Protecting Estates.
Protecting Legacies.

Proving undue influence when challenging a will

When a loved one dies in California and makes you a beneficiary in his or her will, you may feel frustrated or disappointed if you do not inherit what you expect. However, if you did not inherit what you anticipated because someone subjected your loved one to something called undue influence, you may be able to contest the will in court.

Per the American Bar Association, undue influence occurs when one party uses excessive persuasion to influence the actions of another party to the extent that the individual no longer acts within his or her own free will. There are certain elements you need to prove if you decide to contest a will on the grounds of undue influence.

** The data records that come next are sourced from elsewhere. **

Relaxed structures: Ga7Al7O13F

A second F atom was put on O sites at different distances from the first, in F-doped GaAlO2. All runs used one cell of 28 atoms, in which the atoms and the lattice relaxed.

Ga7Al7O13F (R3), relaxed in r2SCAN:
{"group": "R3", "cell": {"a": 7.426, "c": 18.693}, "sites": [["Al", "3a", 0, 0, 0.5003], ["Al", "9b", 0.0491, 0.8013, 0.1715], ["Al", "9b", 0.1393, 0.427, 0.4979], ["F", "3a", 0, 0, 0.1162], ["Ga", "3a", 0, 0, 0.9856], ["Ga", "9b", 0.0479, 0.8106, 0.6678], ["Ga", "9b", 0.1441, 0.4289, 0.0019], ["O", "3a", 0, 0, 0.8827], ["O", "9b", 0.0478, 0.8062, 0.7804], ["O", "9b", 0.0535, 0.8146, 0.5534], ["O", "9b", 0.1448, 0.4256, 0.1143], ["O", "9b", 0.1452, 0.4312, 0.8846]]}

Ga7Al7O13F (R3), relaxed in PBEsol:
{"group": "R3", "cell": {"a": 7.447, "c": 18.72}, "sites": [["Al", "3a", 0, 0, 0.4997], ["Al", "9b", 0.0456, 0.2397, 0.1688], ["Al", "9b", 0.1346, 0.7158, 0.4951], ["F", "3a", 0, 0, 0.8842], ["Ga", "3a", 0, 0, 0.0142], ["Ga", "9b", 0.0487, 0.2377, 0.6649], ["Ga", "9b", 0.1443, 0.715, 0.9989], ["O", "3a", 0, 0, 0.1173], ["O", "9b", 0.0473, 0.2355, 0.7819], ["O", "9b", 0.0526, 0.241, 0.5524], ["O", "9b", 0.1394, 0.7145, 0.8863], ["O", "9b", 0.1483, 0.7205, 0.1131]]}

Ga7Al7O12F2 (P-1), close pair, relaxed in r2SCAN:
{"group": "P-1", "cell": {"a": 7.44, "b": 7.449, "c": 7.75, "alpha": 90.0, "beta": 118.68, "gamma": 119.87}, "sites": [["Al", "1b", 0, 0, 0.5], ["Al", "2i", 0.1512, 0.7156, 0.5065], ["Al", "2i", 0.2658, 0.4193, 0.4982], ["Al", "2i", 0.4424, 0.1418, 0.5214], ["F", "2i", 0.3813, 0.342, 0.3535], ["Ga", "1c", 0, 0.5, 0], ["Ga", "2i", 0.1028, 0.1943, 0.9491], ["Ga", "2i", 0.2869, 0.933, 0.9942], ["Ga", "2i", 0.4155, 0.6335, 0.9839], ["O", "2i", 0.061, 0.8172, 0.6563], ["O", "2i", 0.0968, 0.9053, 0.3522], ["O", "2i", 0.1942, 0.5239, 0.6544], ["O", "2i", 0.2368, 0.6114, 0.3531], ["O", "2i", 0.3371, 0.2437, 0.6434], ["O", "2i", 0.4875, 0.9495, 0.6541]]}

Ga7Al7O12F2 (P-1), close pair, relaxed in PBEsol:
{"group": "P-1", "cell": {"a": 7.464, "b": 7.469, "c": 7.753, "alpha": 61.35, "beta": 61.24, "gamma": 60.1}, "sites": [["Al", "1b", 0, 0, 0.5], ["Al", "2i", 0.1441, 0.2847, 0.5066], ["Al", "2i", 0.2672, 0.5803, 0.4986], ["Al", "2i", 0.421, 0.858, 0.5215], ["F", "2i", 0.4724, 0.3412, 0.6475], ["Ga", "1e", 0.5, 0.5, 0], ["Ga", "2i", 0.0701, 0.6355, 0.0114], ["Ga", "2i", 0.2087, 0.9331, 0.0038], ["Ga", "2i", 0.3457, 0.1953, 0.0493], ["O", "2i", 0.0393, 0.4759, 0.6552], ["O", "2i", 0.0956, 0.8176, 0.3433], ["O", "2i", 0.1931, 0.7553, 0.6457], ["O", "2i", 0.2447, 0.0941, 0.3526], ["O", "2i", 0.3332, 0.0503, 0.6552], ["O", "2i", 0.3839, 0.3888, 0.3523]]}

Ga7Al7O12F2 (P-1), middle pair, relaxed in r2SCAN:
{"group": "P-1", "cell": {"a": 7.427, "b": 7.434, "c": 7.75, "alpha": 118.62, "beta": 90.25, "gamma": 119.64}, "sites": [["Al", "1b", 0, 0, 0.5], ["Al", "2i", 0.1577, 0.4564, 0.5225], ["Al", "2i", 0.2899, 0.8476, 0.4851], ["Al", "2i", 0.4217, 0.28, 0.4991], ["F", "2i", 0.1005, 0.9102, 0.6514], ["Ga", "1d", 0.5, 0, 0], ["Ga", "2i", 0.0689, 0.7155, 0.0086], ["Ga", "2i", 0.2277, 0.1763, 0.0506], ["Ga", "2i", 0.3697, 0.5882, 0.0151], ["O", "2i", 0.0487, 0.5215, 0.3535], ["O", "2i", 0.1812, 0.9416, 0.3489], ["O", "2i", 0.2332, 0.332, 0.6448], ["O", "2i", 0.3293, 0.3787, 0.3519], ["O", "2i", 0.3923, 0.7791, 0.6551], ["O", "2i", 0.4817, 0.8074, 0.3458]]}

Ga7Al7O12F2 (P-1), middle pair, relaxed in PBEsol:
{"group": "P-1", "cell": {"a": 7.453, "b": 7.455, "c": 7.749, "alpha": 90.23, "beta": 118.67, "gamma": 119.7}, "sites": [["Al", "1e", 0.5, 0.5, 0], ["Al", "2i", 0.0439, 0.3422, 0.9776], ["Al", "2i", 0.2198, 0.0778, 0.0005], ["Al", "2i", 0.348, 0.7903, 0.9847], ["F", "2i", 0.4094, 0.5993, 0.1526], ["Ga", "1f", 0.5, 0, 0.5], ["Ga", "2i", 0.0831, 0.866, 0.5099], ["Ga", "2i", 0.214, 0.5688, 0.5045], ["Ga", "2i", 0.3249, 0.2719, 0.4509], ["O", "2i", 0.0205, 0.5482, 0.8522], ["O", "2i", 0.1214, 0.1709, 0.1477], ["O", "2i", 0.1664, 0.2659, 0.8526], ["O", "2i", 0.28, 0.8924, 0.1559], ["O", "2i", 0.3068, 0.9816, 0.8449], ["O", "2i", 0.442, 0.681, 0.8492]]}

Ga7Al7O12F2 (R-3), far pair, relaxed in r2SCAN:
{"group": "R-3", "cell": {"a": 7.452, "c": 19.164}, "sites": [["Al", "3b", 0, 0, 0.5], ["Al", "18f", 0.046, 0.2489, 0.1726], ["F", "6c", 0, 0, 0.1155], ["Ga", "3a", 0, 0, 0], ["Ga", "18f", 0.0503, 0.2358, 0.664], ["O", "18f", 0.0453, 0.2355, 0.7843], ["O", "18f", 0.0584, 0.2408, 0.5521]]}

Ga7Al7O12F2 (R-3), far pair, relaxed in PBEsol:
{"group": "R-3", "cell": {"a": 7.475, "c": 19.171}, "sites": [["Al", "3b", 0, 0, 0.5], ["Al", "18f", 0.0462, 0.7971, 0.1727], ["F", "6c", 0, 0, 0.1156], ["Ga", "3a", 0, 0, 0], ["Ga", "18f", 0.0506, 0.8146, 0.6647], ["O", "18f", 0.0456, 0.8098, 0.7839], ["O", "18f", 0.0589, 0.8179, 0.5522]]}

Relaxed structures: Ta6O13

Biaxial strain was applied to Ta6O13 in the (001) plane. Positive strain is tensile. The atoms and the rest of the lattice relaxed, so that the only stress is the imposed one.

Ta6O13 (C2/m), unstable to distortion according to a learned potential, relaxed in PBEsol (CP2K):
{"group": "C2/m", "cell": {"a": 12.096, "b": 4.011, "c": 10.472, "beta": 99.89}, "sites": [["O", "2b", 0, 0.5, 0], ["O", "4i", 0.0734, 0.5, 0.4211], ["O", "4i", 0.0978, 0, 0.62], ["O", "4i", 0.1263, 0.5, 0.8068], ["O", "4i", 0.1703, 0, 0.9998], ["O", "4i", 0.1846, 0.5, 0.1929], ["O", "4i", 0.2356, 0, 0.4076], ["Ta", "4i", 0.0945, 0.5, 0.6272], ["Ta", "4i", 0.1539, 0.5, 0.9952], ["Ta", "4i", 0.2271, 0.5, 0.3654]]}

Ta6O13 (C2/m), +0.8% biaxial strain in the (001) plane, relaxed in PBE (VASP):
{"group": "C2/m", "cell": {"a": 12.385, "b": 4.095, "c": 10.594, "beta": 100.19}, "sites": [["O", "2b", 0, 0.5, 0], ["O", "4i", 0.0724, 0.5, 0.4196], ["O", "4i", 0.1001, 0, 0.6196], ["O", "4i", 0.1245, 0.5, 0.8066], ["O", "4i", 0.1727, 0, 0.9995], ["O", "4i", 0.184, 0.5, 0.1931], ["O", "4i", 0.2368, 0, 0.4076], ["Ta", "4i", 0.0947, 0.5, 0.6263], ["Ta", "4i", 0.153, 0.5, 0.9949], ["Ta", "4i", 0.227, 0.5, 0.366]]}

Ta6O13 (C2/m), +0.8% biaxial strain in the (001) plane, relaxed in PBEsol (CP2K):
{"group": "C2/m", "cell": {"a": 12.19, "b": 4.044, "c": 10.437, "beta": 100.06}, "sites": [["O", "2b", 0, 0.5, 0], ["O", "4i", 0.073, 0.5, 0.4202], ["O", "4i", 0.0988, 0, 0.6195], ["O", "4i", 0.1262, 0.5, 0.8068], ["O", "4i", 0.1717, 0, 0], ["O", "4i", 0.1851, 0.5, 0.1934], ["O", "4i", 0.2362, 0, 0.4073], ["Ta", "4i", 0.0946, 0.5, 0.6265], ["Ta", "4i", 0.1536, 0.5, 0.9957], ["Ta", "4i", 0.2278, 0.5, 0.3668]]}

Ta6O13 (C2/m), +1.6% biaxial strain in the (001) plane, relaxed in PBE (VASP):
{"group": "C2/m", "cell": {"a": 12.483, "b": 4.128, "c": 10.558, "beta": 100.33}, "sites": [["O", "2b", 0, 0.5, 0], ["O", "4i", 0.0721, 0.5, 0.4189], ["O", "4i", 0.1011, 0, 0.6191], ["O", "4i", 0.1243, 0.5, 0.8066], ["O", "4i", 0.1743, 0, 0.9998], ["O", "4i", 0.1843, 0.5, 0.1937], ["O", "4i", 0.2376, 0, 0.4074], ["Ta", "4i", 0.0947, 0.5, 0.6255], ["Ta", "4i", 0.1527, 0.5, 0.9955], ["Ta", "4i", 0.2278, 0.5, 0.3675]]}

Ta6O13 (C2/m), +1.6% biaxial strain in the (001) plane, relaxed in PBEsol (CP2K):
{"group": "C2/m", "cell": {"a": 12.287, "b": 4.076, "c": 10.401, "beta": 100.2}, "sites": [["O", "2b", 0, 0.5, 0], ["O", "4i", 0.0726, 0.5, 0.4193], ["O", "4i", 0.0997, 0, 0.6191], ["O", "4i", 0.126, 0.5, 0.8068], ["O", "4i", 0.1735, 0, 0.0002], ["O", "4i", 0.1857, 0.5, 0.1938], ["O", "4i", 0.237, 0, 0.4071], ["Ta", "4i", 0.0945, 0.5, 0.6257], ["Ta", "4i", 0.1533, 0.5, 0.9963], ["Ta", "4i", 0.2287, 0.5, 0.3683]]}

Ta6O13 (C2/m), +2.4% biaxial strain in the (001) plane, relaxed in PBE (VASP):
{"group": "C2/m", "cell": {"a": 12.581, "b": 4.16, "c": 10.522, "beta": 100.49}, "sites": [["O", "2b", 0, 0.5, 0], ["O", "4i", 0.0716, 0.5, 0.4183], ["O", "4i", 0.102, 0, 0.6186], ["O", "4i", 0.1238, 0.5, 0.8066], ["O", "4i", 0.1771, 0, 0.9998], ["O", "4i", 0.1843, 0.5, 0.1941], ["O", "4i", 0.2384, 0, 0.4071], ["Ta", "4i", 0.0946, 0.5, 0.6247], ["Ta", "4i", 0.1522, 0.5, 0.9961], ["Ta", "4i", 0.2287, 0.5, 0.3689]]}

Ta6O13 (C2/m), +2.4% biaxial strain in the (001) plane, relaxed in PBEsol (CP2K):
{"group": "C2/m", "cell": {"a": 12.384, "b": 4.108, "c": 10.365, "beta": 100.36}, "sites": [["O", "2b", 0, 0.5, 0], ["O", "4i", 0.0722, 0.5, 0.4185], ["O", "4i", 0.1005, 0, 0.6186], ["O", "4i", 0.1256, 0.5, 0.8068], ["O", "4i", 0.1753, 0, 0.0003], ["O", "4i", 0.1861, 0.5, 0.1943], ["O", "4i", 0.2378, 0, 0.4066], ["Ta", "4i", 0.0945, 0.5, 0.6249], ["Ta", "4i", 0.153, 0.5, 0.997], ["Ta", "4i", 0.2297, 0.5, 0.3699]]}

Ta6O13 (C2/m), +2.4% biaxial strain in the (001) plane, other dimensions held, relaxed in PBE (VASP):
{"group": "C2/m", "cell": {"a": 12.581, "b": 4.16, "c": 10.639, "beta": 100.27}, "sites": [["O", "2b", 0, 0.5, 0], ["O", "4i", 0.0716, 0.5, 0.4199], ["O", "4i", 0.1031, 0, 0.6195], ["O", "4i", 0.1232, 0.5, 0.8065], ["O", "4i", 0.1768, 0, 0.9993], ["O", "4i", 0.1835, 0.5, 0.1938], ["O", "4i", 0.239, 0, 0.4079], ["Ta", "4i", 0.0949, 0.5, 0.6257], ["Ta", "4i", 0.1521, 0.5, 0.9947], ["Ta", "4i", 0.2271, 0.5, 0.3666]]}

Ta6O13 (C2/m), +2.4% biaxial strain in the (001) plane, other dimensions held, relaxed in PBEsol (CP2K):
{"group": "C2/m", "cell": {"a": 12.384, "b": 4.108, "c": 10.48, "beta": 100.13}, "sites": [["O", "2b", 0, 0.5, 0], ["O", "4i", 0.0722, 0.5, 0.4204], ["O", "4i", 0.1016, 0, 0.6195], ["O", "4i", 0.1252, 0.5, 0.8067], ["O", "4i", 0.1751, 0, 0], ["O", "4i", 0.1851, 0.5, 0.194], ["O", "4i", 0.2383, 0, 0.4076], ["Ta", "4i", 0.0948, 0.5, 0.6259], ["Ta", "4i", 0.153, 0.5, 0.9957], ["Ta", "4i", 0.2281, 0.5, 0.3675]]}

Key arguments in an undue influence case

To prove undue influence in court, you need to show that the party that influenced the other had a certain degree of power or authority over the other. Then, you need to show that the influential party preyed on the other party’s mental limitations, or took an “oppressive and unfair advantage” of the other party’s condition or situation.

Key considerations in an undue influence case

When deciding if undue influence occurred, expect the court to consider how vulnerable the victim was to influence. The court may take into account mental capacity and dependency, among other areas. The influencer’s tactics and actions in influencing the victim also fall under the microscope, as does the overall outcome of the influencer’s actions.

Your ability to succeed in an undue influence case depends on your ability to demonstrate that an unequal relationship and unreasonable coercion resulted in your loved one making estate planning moves he or she otherwise would not.